**Excerpt**

“There is no wave function...” This claim by Jacob Barandes sounds outlandish, but allow me to justify it with a blend of intuition regarding physics and rigor regarding math. We'll dispel some quantum woo myths along the way. (1/13)
Most people think of quantum mechanics as being about wave functions. What if Ψ isn't' fundamental? What if it's just a mathematical convenience? What happens to the associated devices like Hilbert spaces and state vectors? To Jacob, sure, they're useful, but they're not "real."
(I understand that you should technically be dealing with the endomorphisms of Hilbert spaces rather than direct members of them, but this is something unnecessary to get into currently.) (2/13)
There are five axioms of quantum mechanics. I've spelled them out here with both their math and their meaning in case you're interested: . (3/13)curtjaimungal.substack.com/p/the-interpre…
Instead, Jacob suggests you start with a more general notion: indivisible stochastic processes. "Indivisible" means atomic (in the sense that you can't break it down further), and "stochastic" is the mathematician's word for random. "Processes" means something that starts off initially in some way and gets transformed into something else. Extremely general. (4/13)
The difference with these ISPs is that they're unlike a coin flip or a Markov chain; the probabilities for these systems can't be divided into smaller time steps. Also, they don't monitor your shady internet usage you disgusting pig. The laws are indivisible. They don't tell you what happens from moment to moment but over finite chunks of time. (5/13)
You're likely thinking "Curt, this in some way sounds like QM, but also it sounds so vague. Where the heck is superposition? The interference? The complex numbers?" What Jacob found in his 2023 paper () is that it turns out there's a mathematical correspondence. (6/13)arxiv.org/pdf/2302.10778
You can take any of these indivisible stochastic systems and represent them in a Hilbert space. The Hilbert space is a representation in this model, not a fundamentality! (“representations” in math mean something specific so I do have to be careful saying this)
The probabilities become mod-squares of complex amplitudes, just like in vanilla QM. Superposition in the Hilbert space picture is actually just a classical probability distribution over configurations in the indivisible stochastic picture. No cats that are both alive and dead. There's just a system that will be in one state or another (with certain probabilities). (7/13)

**Instructions for the task**
Using the thread on quantum mechanics and indivisible stochastic processes, please answer these questions briefly.
1. How many axioms of quantum mechanics does it say there are?
2. What does it say "stochastic" is the mathematician's word for?
3. In the Hilbert space picture, what do the probabilities become?

**Excerpted data**

When AgCd8Zn3Te12 in P1 is calculated with r²SCAN, the computed energy gap is 0.00 eV.

When WRu2Zn in Fm-3m is calculated with r²SCAN, the computed energy gap is 0.00 eV.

{"compound": "diamond cubic Si", "space_group": "Fd-3m", "system": "interstitial W, net spin 1 μB at charge +1 and 0 μB at charge 0", "method": "HSE06", "generalised configuration coordinate offset ΔQ between the +1 and 0 charge states [amu^½ Å]": 1.10, "largest shift in atomic position between the relaxed +1 and 0 charge states [angstrom]": 0.07}
{"compound": "carborundum", "space_group": "No. 186", "system": "Pb occupying the Si lattice site at a (4,4)-type quadruple Shockley fault lying in the (0001) plane, 4H crystal, Zhdanov numbers ordered toward the Si face, Q = 0, vs. the same defect on a hexagonal bulk site", "method": "HSE06 on r2SCAN geometries (VASP)", "remark": "not checked against measurements", "relative defect energy ΔE at a hexagonal (h) site 0.9 Å from the fault mid-plane towards the anion-polar face [eV]": -0.005, "segregation energy in a cubic-stacked layer 1.6 Å from the fault centre towards the cation face [eV]": 0.083}
{"compound": "SiOCH, modeled as methylated amorphous SiO2 with 2.8 Si-CH3 and 1.4 OH per nm²", "system": "reaction MoOF4 → MoOF3* + F* (opening one of the surface's Si-O bonds), supercell area 1.45 nm², p_gas = 10 Pa", "method": "transition-state theory on HSE06-D3(BJ)//r2SCAN+rVV10", "remark": "r2SCAN+rVV10 missed its lab check on sticking probabilities; a higher saddle may lie on the way; one patch of a glass that a learned potential made; the product can fall back, so it assumes a further step that takes 1 s; the slab may have a lower form; with estimated vibrations", "log10 of the site-normalised net rate (s⁻¹) at 150 °C, parallel reactions not considered": -12.8, "log10 of the site-normalised net rate (s⁻¹) at 250 °C, parallel reactions not considered": -13.0, "log10 of the site-normalised net rate (s⁻¹) at 350 °C, parallel reactions not considered": -13.1, "log10 of the site-normalised net rate (s⁻¹) at 450 °C, parallel reactions not considered": -13.2}
{"compound": "MoO2Cl2* dissociation to MoO2Cl* + Cl* on CH3/Mo(110) with 7.1 CH3 species/nm²", "system": "surface cell area 1.12 nm²", "method": "harmonic transition-state theory on RPBE//rev-vdW-DF2", "remark": "the layer rearranges into a higher form than its reference, and a lower one may exist; may be too fast, as any rise to the separated fragments isn't counted", "log10 of the rate constant of the forward reaction in s⁻¹ at 200 °C": 11.6, "log10 of the rate constant of the forward reaction in s⁻¹ at 300 °C": 11.8, "log10 of the rate constant of the forward reaction in s⁻¹ at 400 °C": 11.9, "log10 of the reactive sticking coefficient at 300 °C, neglecting site blocking by the layer": -6.5}
{"compound": "MnP-type NiSi with W substituted on Ni sites at the (110) twin boundary", "system": "Ni-site substitution at the site of greatest compression, GB area per solute 0.68 nm²", "method": "r²SCAN", "remark": "not checked against measurements", "E_seg relative to a substitutional site in bulk NiSi (negative if bound) [eV]": -0.12}
{"compound": "Al2O3 on GaN(0001)", "system": "O atom (bonded to 3 Al at 1.68 to 1.98 Å; 2.6 Å from the defect's centre; 2.9 Å into the amorphous Al2O3 from the interface at the Ga face (0001) of GaN) at an O vacancy (charge +2; 4.8 Å into the amorphous Al2O3 from the interface at the Ga face (0001) of GaN) in a stack", "method": "PBEsol ΔSCF on HSE06 geometries", "remark": "atoms' shifts narrowly missed their lab check; one small model of the interface; the glass has partly ordered; includes a wider rearrangement of the stack", "screening part of the defect-induced O 1s core-level shift (same atom, with vs. without the defect) [eV]": -0.08}
{"compound": "EtCOOH adsorbed on Ru(0001), with a full layer of H in fcc hollows", "system": "non-dissociative adsorption, θ = 0.99 nm⁻²", "method": "r2SCAN+rVV10", "nearest nonbonded approach of adsorbate O to surface Ru [angstrom]": 3.40}
{"compound": "cubic titanium monocarbide", "method": "GGA-PBEsol", "remark": "not checked against measurements", "combined area of the spin-up and spin-down Fermi surfaces [Å⁻²]": 13.1, "vF (Fermi-surface average) [×10⁵ m/s]": 6.21, "DOS at EF [states/(eV atom)]": 0.144}
{"compound": "ZB indium(III) arsenide", "system": "In vacancy, q = -3, defect density 1×10²⁰ cm⁻³, without phonon-carrier scattering", "method": "HSE06 (partly with r2SCAN force constants) + T-matrix and Boltzmann transport", "remark": "the same calculation in r2SCAN missed its lab check on dopants that give free carriers; the defect's scattering is probably a little low; from a small supercell, whose images affect the defect strongly; a lower structure may have been missed; this charge state may not be the stable one", "lattice thermal conductivity κL at 300 K for a boundary mean free path of 20 nm [W/(m K)]": 2.16, "lattice thermal conductivity κL at 300 K for a boundary mean free path of 100 nm [W/(m K)]": 3.50, "lattice thermal conductivity κL at 300 K for a boundary mean free path of 1000 nm [W/(m K)]": 5.70}
{"compound": "an O vacancy near the interface of amorphous HfO2 on amorphous InGaZnO4", "system": "2.0 Å into the amorphous InGaZnO4 from interface 2, total charge +2, reaction: H in the O vacancy + H on a nearby anion → the vacancy + H2", "method": "HISS + transition-state theory with a kT/h prefactor", "remark": "one path at one site in one model; an end point may not be fully relaxed; may include a change elsewhere in the stack; a higher saddle may be missing; not checked against measurements", "zero-point-corrected log10 of the reverse reaction rate in s⁻¹ at 125 °C": 1.6, "zero-point-corrected log10 of the reverse reaction rate in s⁻¹ at 400 °C": 6.4}
{"compound": "single Li adatom on free-standing pristine monolayer h-BN under 6% biaxial tensile strain", "method": "HSE06+rVV10 on r2SCAN+rVV10 geometries", "remark": "not checked against measurements", "activation energy for penetration of the sheet from the site where it lands [eV]": 3.96}
{"compound": "gaseous CuCp(PMe3)", "method": "PBE0-D3(BJ)", "central-atom-to-ligand Cu-C distance [angstrom]": 2.195, "central-atom-to-ligand Cu-P distance [angstrom]": 2.111, "intrinsic atomic orbital partial charge on the central copper [e]": 0.69, "Q_Bader of the central Cu [e]": 0.34}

**Reply**
1. Five.
2. Random.
3. Mod-squares of complex amplitudes.